Bisingen


In Bisingen, about twenty kilometres northeast of the city of Rottweil in the state of Baden-Württenberg, the Germans established a factory that was part of a program called Operation Wüste. This programme aimed to produce synthetic fuel from oil shale. A total of ten Werken and seven camps were established that were connected to the Werken. It was in these camps that the slave workers were housed when they were not working in the factories. All seven camps belonged to the Natzweiler-Struthof concentration camp. The factory in Bisingen was called Wüste Werk 2 and the first 1000 prisoners arrived from Auschwitz in August 1944. They were tasked with completing the factory. More than 4,000 prisoners were in the camp. In april 1945 when the front approached the germans evacuated the camp and the prisoners were forced away on Death marches eastwards.

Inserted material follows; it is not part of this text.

InAl4Sb5 (Imm2) | r2SCAN+rVV10 | volume: 30 A^3/atom
palladinite (palladium monoxide) | hybrid DFT (HSE06) | net magnetic moment μ: 0.0 μB/atom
Calculated properties

Hf_Ti at the 180° (100) domain wall in tetragonal PbTiO3, with a and b clamped to SrTiO3, charge 0, defect at (0.5, 0.5, 0.5) of the non-polar parent's cell, one defect per 65 Å² of wall | r2SCAN+rVV10 | shortest bond of Hf (at its best place at the wall) 2.02 Å | Bader charge of Hf (at its best place at the wall) 2.68 e | shortest bond of Hf (in its preferred domain) 1.96 Å | Bader charge of Hf (in its preferred domain) 2.66 e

Current status: Demolished with information boards (2012).

Address: Schelmengasse, 72406 Bisingen.

Get there: Car.

My comment:

The former camp site is now partly on an industrial site and partly on a field. At the former factory there are ruins left and a small memorial path has been made with information boards that tells about the factory and the purpose of the ruins infront of you.

Follow up in books: Kogon, Eugen: The Theory and Practice of Hell: The German Concentration Camps and the System Behind Them (2006).